Formalization of English Phrasal Verbs

From HLT@INESC-ID

Peter A. Machonis
Peter A. Machonis
Peter Machonis is Professor of French Linguistics and Honors Fellow at Florida International University. His research interests include French as spoken outside of France, lexicon-grammar, syntax of English idioms, and Natural Language Processing. He has authored two books on the history and evolution of the French language, edited a book on implementing experiential learning in higher education, and has written more than a dozen articles on English idioms, support verbs, and phrasal verbs. This month he has been teaching at the Universidade do Algarve as a third country Erasmus Mundus visiting scholar.
Addresses: www mail

Date

  • 15:00, Friday, May 25th, 2012
  • Room 336

Speaker

  • Peter A. Machonis, Florida International University

Abstract

As Sag et al. (2002: 14) state, multiword expressions "constitute a key problem that must be resolved in order for linguistically precise NLP to succeed." This talk presents the results of using the linguistic development environment, NooJ, together with manually constructed lexicon-grammar tables of transitive and neutral English phrasal verbs, to automatically recognize these structures, with and without insertion, in large corpora.

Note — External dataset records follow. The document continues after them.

First-principles data

r2SCAN meta-GGA run on EuInN (Cmcm) finished: calculated band gap = 0.0 eV
r2SCAN meta-GGA run on SrMg₅Al₂ (Immm, no. 71) finished: cell volume per atom = 25 Å^3/atom
r2SCAN meta-GGA run on PrAuPb (P6₃/mmc, no. 194), (112̄4) surface (remark: perhaps lowered by a distortion) finished: surface energy σ = 0.8 J/m2
r2SCAN meta-GGA run on low-temperature monoclinic bismuth phosphate, no spin finished: cell volume per atom = 12 Å^3/atom; vs expt.: BiPO4 (P21/m): volume 13.44 Å³/atom (diffraction)
r²SCAN+rVV10 run on CuMgGaTe₃ (Cm, no. 8), (010) surface finished: surface energy σ = 0.5 J/m2
r2SCAN meta-GGA run on Mg₄Ta₂O₉ (P3c1, no. 158) finished: bulk modulus = 168 GPa
HSE06 hybrid DFT run on CsDyZnTe3 (Cmcm) (remark: 4f levels left out) finished: calculated minimum direct band gap = 2.09 eV, calculated Eg (with SOC) = 1.83 eV; vs expt.: band gap 2.12 eV (approximate value)
RPBE run on Ta₄Ni₂C (Fd3̄m, no. 227), (111) surface finished: DFT (RPBE) adsorption energy for N* = -2.30 eV
r2SCAN meta-GGA run on GdNi₂Sn₂ (P4/nmm, no. 129), (102) surface finished: surface energy σ = 1.2 J/m2
r2SCAN meta-GGA run on Ni₅SiB (P4/nbm, no. 125) finished: bulk modulus = 238 GPa
HSE06 hybrid DFT run on chalcopyrite zinc silicon phosphide (I4̄2d, no. 122) finished: cell volume per atom = 19 Å^3/atom
r2SCAN meta-GGA run on Cu₂SiSe₃ (Cc, no. 9) finished: energy cost of the most favourable interchange of two atoms of different species = 1.73 eV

We tested our grammar on written works, such as 19th century British novels, as well as on an oral corpus consisting of 25 transcribed Larry King Live programs from January 2000 achieving 85% accuracy. In addition to a phrasal verb grammar and a dictionary containing 1,200 English phrasal verbs, we have also added two disambiguation grammars to automatically remove incorrect phrasal verbs from NooJ’s Text Annotation Structures (TAS) and a dictionary to eliminate additional noise originating from compounds and idiomatic expressions. Although our analysis shows how difficult it is to accurately identify English phrasal verbs in large corpora, our study confirms that lexicon-grammar tables and NooJ are indeed powerful linguistic tools that when used together can help solve a key problem in Natural Language Processing.



Note: This seminar will be held in English.